§ **DOCUMENT PASSAGE**
···
[PATCH 2/5] arm64: mm: introduce 52-bit userspace support

From: catalin.marinas@arm.com (Catalin Marinas)
To: linux-arm-kernel@lists.infradead.org
Subject: [PATCH 2/5] arm64: mm: introduce 52-bit userspace support
Date: Fri, 21 Sep 2018 18:40:31 +0100	[thread overview]
Message-ID: <20180921174031.GD238853@arrakis.emea.arm.com> (raw)
In-Reply-To: <20180829124543.25314-3-steve.capper@arm.com>

On Wed, Aug 29, 2018 at 01:45:40PM +0100, Steve Capper wrote:
> On arm64 there is optional support for a 52-bit virtual address space.
> To exploit this one has to be running with a 64KB page size and be
> running on hardware that supports this.
···
§ **TASK TO CARRY OUT**
List, in order, the names of all the header fields in the email about 52-bit userspace support on arm64, from "From" through "In-Reply-To", leaving out their values.

§ **PROVIDED MATERIAL**
···
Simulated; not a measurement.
{"formula": "C20H14N2O2", "space_group": "P-1", "property": "point defect", "of": {"defect": "O vacancy", "site": ["O", "2i", 0.4048, 0.9165, 0.674]}, "method": {"name": "DD-RSH-CAM supercell at one k-point, with the atoms held where r²SCAN+rVV10 left them after a search in PBEsol, and corrected for its size", "program": "VASP 6.6.1, with our DFT code for the band gap and the permittivities, and pydefect 0.10.1 for the correction", "known_error": "Seven anion vacancies' levels were 0.2 eV from measured ones on average."}, "notes": ["Only the nearest neighbours are listed, so longer bonds may be left out.", "In our tests on nine oxides of Zn, Cd or main-group metals, DD-RSH-CAM's gap was always wider than the measured one, by 0.7 eV on average. So this gap may be too wide, and levels may lie nearer one edge or both than is given."], "caution": "Some of these results are doubtful; see the notes after them.", "values": {"host_band_gap_eV": 3.75, "stable_charges": [0], "transition_levels": []}, "structure": {"cell": {"a": 5.79, "b": 8.641, "c": 14.872, "alpha": 74.18, "beta": 80.84, "gamma": 81.81}, "sites": [["C", "2i", 0.0065, 0.2433, 0.3173], ["C", "2i", 0.0254, 0.8387, 0.7533], ["C", "2i", 0.0552, 0.7647, 0.5233], ["C", "2i", 0.0635, 0.0219, 0.8786], ["C", "2i", 0.0952, 0.2975, 0.6312], ["C", "2i", 0.1114, 0.778, 0.358], ["C", "2i", 0.1157, 0.505, 0.1361], ["C", "2i", 0.1424, 0.0494, 0.1144], ["C", "2i", 0.148, 0.3171, 0.465], ["C", "2i", 0.1588, 0.1403, 0.1761], ["C", "2i", 0.173, 0.361, 0.3027], ["C", "2i", 0.1853, 0.8109, 0.4336], ["C", "2i", 0.1838, 0.6095, 0.0504], ["C", "2i", 0.2246, 0.3434, 0.5443], ["C", "2i", 0.2288, 0.9181, 0.7445], ["C", "2i", 0.251, 0.4678, 0.2112], ["C", "2i", 0.2479, 1.005, 0.8093], ["C", "2i", 0.3926, 0.6803, 0.0374], ["C", "2i", 0.4557, 0.548, 0.1982], ["C", "2i", 0.4736, 0.3493, 0.8894], ["H", "2i", 0.0478, 0.5481, 0.8533], ["H", "2i", 0.0757, 0.095, 0.9261], ["H", "2i", 0.0748, 0.6371, -0.0059], ["H", "2i", 0.1509, 0.3216, 0.6918], ["H", "2i", 0.2103, 0.8127, 0.2886], ["H", "2i", 0.2901, 0.0308, 0.0623], ["H", "2i", 0.3198, 0.1931, 0.1723], ["H", "2i", 0.3393, 0.8742, 0.4252], ["H", "2i", 0.3132, 0.293, 0.8974], ["H", "2i", 0.3393, 0.8782, 0.6265], ["H", "2i", 0.3814, 0.4043, 0.5348], ["H", "2i", 0.4048, 0.0656, 0.8002], ["H", "2i", 0.4481, 0.7608, 0.9699], ["H", "2i", 0.5105, 0.5276, 0.6731], ["O", "2i", 0.4129, 0.4714, 0.7319], ["O", "2i", 0.4048, 0.9165, 0.674], ["N", "2i", 0.1132, 0.805, 0.5981], ["N", "2i", 0.2521, 0.3814, 0.3771]], "relaxed_in": "r²SCAN+rVV10", "starting_structure": "a measured one from the Crystallography Open Database"}, "ground_state": {"method": "r²SCAN+rVV10", "program": "our DFT code", "energy_above_hull_meV_per_atom": 206, "magnetic_order": "none"}, "notes_on_the_results": {"notes": ["Charges from +2 to −2 were calculated, in a supercell of 152 atoms whose images lie 9.7 Å apart. There, at one mean-value k-point, away from Γ, VASP relaxed eight defect structures with PBEsol, and then, with r²SCAN+rVV10, the best at each charge that the defect held. A relaxation stops, often at its first step in the second functional, once it is predicted to gain under 4 meV more in the first or 8 meV in the second, and that gain is counted. One that runs out of steps may have up to 50 meV left. The size correction (after Kumagai and Oba) uses a static permittivity of 2.7 to 4.7 by axis. Of two sites it is on the one that is lowest at a charge of 0, by 0.01 eV in PBEsol. Its other charges were started only there, and on another site its levels may differ.", "VASP then ran DD-RSH-CAM on one of the defect's structures and on the perfect cell, with the atoms held. Those are the states that were stable in r²SCAN or might become so, and the hybrid hasn't tested any other charge. The valence-band top is the perfect cell's highest level, moved by r²SCAN's step from its k-point to the true top, and the gap of 3.8 eV is DD-RSH-CAM's by our DFT code. DD-RSH-CAM's share of exact exchange falls from 100% at short range to 29% at long range, which is the inverse of the crystal's electronic permittivity, and is half way between at 0.4 Å.", "The defect is neutral at every Fermi level, with no level found in the gap. No positive state was found to be stable in the gap. No negative state was found to be stable in the gap.", "Counting from the valence-band top, the study from r²SCAN+rVV10's energies, in HSE06's gap of 2.6 eV, has no level in the gap.", "At a charge of 0, one H atom nearby moves 1.2 Å, into the empty site, and then has 1 C at 1.08 Å.", "At a charge of 0, DD-RSH-CAM leaves a force of 1.0 eV/Å, net of any in the perfect cell, on an atom, so that state might gain up to some tenths of an eV by relaxing.", "The remaining notes are on the crystal's structure and ground state.", "In our tests on crystals of molecules, so narrow a gap in r²SCAN+rVV10 was typically 25 to 40% narrower than HSE06's, which may itself be too narrow."]}, "run_times": {"this_property": ["Our DFT code, r²SCAN DFPT permittivity and Born charges with their ground state (76 atoms, 24 k-points, further k-points of its own for the field's response): 64 s on 16 vCPUs (Intel Xeon).", "Our DFT code, RPA@r²SCAN dielectric matrix at one q-point with its ground state (76 atoms, 2 k-points, 2,932 empty bands, 100 eV screening cutoff): 5.4 min on 16 vCPUs (Intel Xeon).", "Our DFT code, DD-RSH-CAM single point (76 atoms, 18 k-points): 6.7 min on 32 vCPUs (Intel Xeon).", "Our DFT code, DD-RSH-CAM's screened stand-in single point with band energies (76 atoms, 18 k-points, bands at 4 k-points): 8.6 min on 32 vCPUs (AMD EPYC).", "Our DFT code, r²SCAN single point, 2 runs (76 atoms): 13 s (18 k-points) and 25 s (64 k-points) on 16 vCPUs (Intel Xeon).", "Our DFT code, r²SCAN single point with band energies, 3 runs (76 atoms): from 19 s (30 k-points, bands at 4 k-points) to 38 s (18 k-points, bands at 70 k-points) on 16 vCPUs (Intel Xeon), summing to 79 s.", "Our DFT code, HSE06 single point with band energies (76 atoms, 18 k-points, bands at 4 k-points): 6.3 min on 32 vCPUs (Intel Xeon).", "Our DFT code, r²SCAN DFPT Γ-point phonons, permittivity and Born charges with their ground state (76 atoms, 24 k-points, further k-points of its own for the field's response): 4.9 min on 16 vCPUs (Intel Xeon).", "pydefect, finite-size charge corrections, 6 runs: 2 to 3 s each on 4 vCPUs (Intel Xeon), summing to 13 s.", "Its runs, timed or not, include those on the perfect crystal, and the semilocal search for the defect's structures."]}}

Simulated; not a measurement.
{"formula": "Lu2Mo2C3", "space_group": "C2/m", "property": "Seebeck coefficient against doping and temperature", "of": {"carriers": "holes"}, "method": {"name": "Boltzmann equation at a constant relaxation time, on r²SCAN's bands with spin–orbit coupling", "program": "The DFT code and BoltzTraP2 26.3.1", "known_error": "In our tests on six undoped semimetals at 300 K, it had the wrong sign in four, and missed the measured coefficients by 9 to 177 μV/K. In later tests with the DFT code on ScAs and WSi₂, whose bands overlap by over 1 eV, it had the right signs, and missed their small coefficients by up to 7 μV/K. Our only test on a doped crystal whose bands overlap by over 0.1 eV in r²SCAN was Cu₃SbSe₄, which is really a semiconductor, and there it missed measured coefficients by up to 340 μV/K."}, "notes": ["BoltzTraP2 interpolated the bands from 650 k-points that symmetry leaves distinct, and misses further points near the edges by about 14 meV.", "Each mass is that of one parabolic band with as many holes and the same conductivity or Seebeck coefficient. Those are of the holes alone, and count the undoped crystal's own among them.", "The values without an axis are for grains of all orientations side by side. In so low a symmetry the axes are the conductivity's principal ones, which are found anew at each doping and temperature.", "While one sign of carrier conducts, the coefficient depends on how the relaxation time changes with energy, and not on its length. The second set of values has scattering in proportion to the density of states, which in doped crystals missed measurements by more, nearly always falling short, and sometimes had the wrong sign. Among undoped semimetals it had the measured sign in CoSi, NbP, NbAs, TaAs and ScAs, but on r²SCAN's bands not in Fe₂VAl.", "Doping only moves the Fermi level in the static crystal's bands, which is crude at 10²¹ per cm³. Phonon drag and polarons are left out, and whether the crystal can be so doped or so heated isn't calculated."], "caution": "Some of these results are doubtful; see the notes after them.", "values": {"seebeck_coefficient_microvolt_per_K": null}, "structure": {"cell": {"a": 11.206, "b": 3.328, "c": 5.576, "beta": 109.27}, "sites": [["Lu", "4i", 0.3841, 0, 0.6822], ["Mo", "4i", 0.1476, 0, 0.8667], ["C", "2a", 0, 0, 0], ["C", "4i", 0.2697, 0, 0.2476]], "relaxed_in": "r²SCAN", "starting_structure": "a calculated one from the Materials Project"}, "ground_state": {"method": "r²SCAN", "program": "dft", "energy_above_hull_meV_per_atom": 44, "magnetic_order": "none"}, "notes_on_the_results": {"notes": ["The interpolation misses further points near the edges by about 14 meV, which is more than our check allows. So the figures are only a guide, and aren't counted as this crystal's values.", "The undoped crystal's own electrons and holes change the coefficient by 10 μV/K or more up to 10²¹ per cm³ at 300 K, up to 10²¹ at 600 K and up to 10²¹ at 900 K, and the second set's often at heavier doping and lower temperature too. Those values, of which some even have their sign reversed, hang on the overlap, and on giving electrons and holes the same relaxation time. r²SCAN can close a real gap.", "The bands have an overlap of 0.45 eV, against an overlap of 0.51 eV without spin–orbit coupling. A narrow gap or an overlap can change much with the method, and these results with it.", "Within 0.3 eV of their top, the valence bands have maxima at a point near k = (0.96, 0.09, −0.49) (2 valleys), at a point near k = (1, 0.18, 0) (2 valleys, 0.01 eV lower) and at a point near k = (0.3, 0.02, 0.31) (2 valleys, 0.10 eV lower). Here k is in the reciprocal axes of the conventional cell. Valleys with a barrier of under 15 meV between them count as one.", "If the real crystal has a gap, even HSE06 may leave it too narrow or closed, since the structure was relaxed without one, which can move the bonds that set it.", "The undoped values hang on the overlap, and the coefficient above all on the assumption that electrons and holes have the same relaxation time. At 300 and 600 K the two sets disagree even in its sign, so the bands alone don't settle it.", "The highest power factor is sought among the dopings of 10¹⁷ to 10²¹ per cm³ that give the coefficient the carriers' own sign, and leave the Fermi level within 0.5 eV of the overlap. At 300, 600 and 900 K it is still rising at one of those limits. At 300, 600 and 900 K its coefficient is under 100 μV/K in size, so the carriers' own conduction of heat would leave a poor thermoelectric.", "The remaining notes are on the crystal's structure and ground state.", "The crystal lies 44 meV per atom above another structure of this formula, one built by analogy with a form of Tb₂Mo₂C₃, in space group C2/m too but with its atoms arranged differently."]}, "run_times": {"this_property": ["r²SCAN+SOC single point with band energies, 3 runs (7 atoms, 600 k-points): from 18 s (bands at 264 k-points) to 36 s (bands at 121 k-points) on 16 vCPUs, summing to 86 s.", "BoltzTraP2, band interpolation and Boltzmann transport (7 atoms, 7 bands, 650 irreducible k-points): 10 s on 4 vCPUs (Intel Xeon).", "BoltzTraP2, band interpolation and search for valleys (7 atoms, 7 bands, 650 irreducible k-points): 7 s on 4 vCPUs (Intel Xeon).", "Together these used 24 vCPU-minutes."]}}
···
§ **RESPONSE FOR THIS EXERCISE**
From, To, Subject, Date, Message-ID, In-Reply-To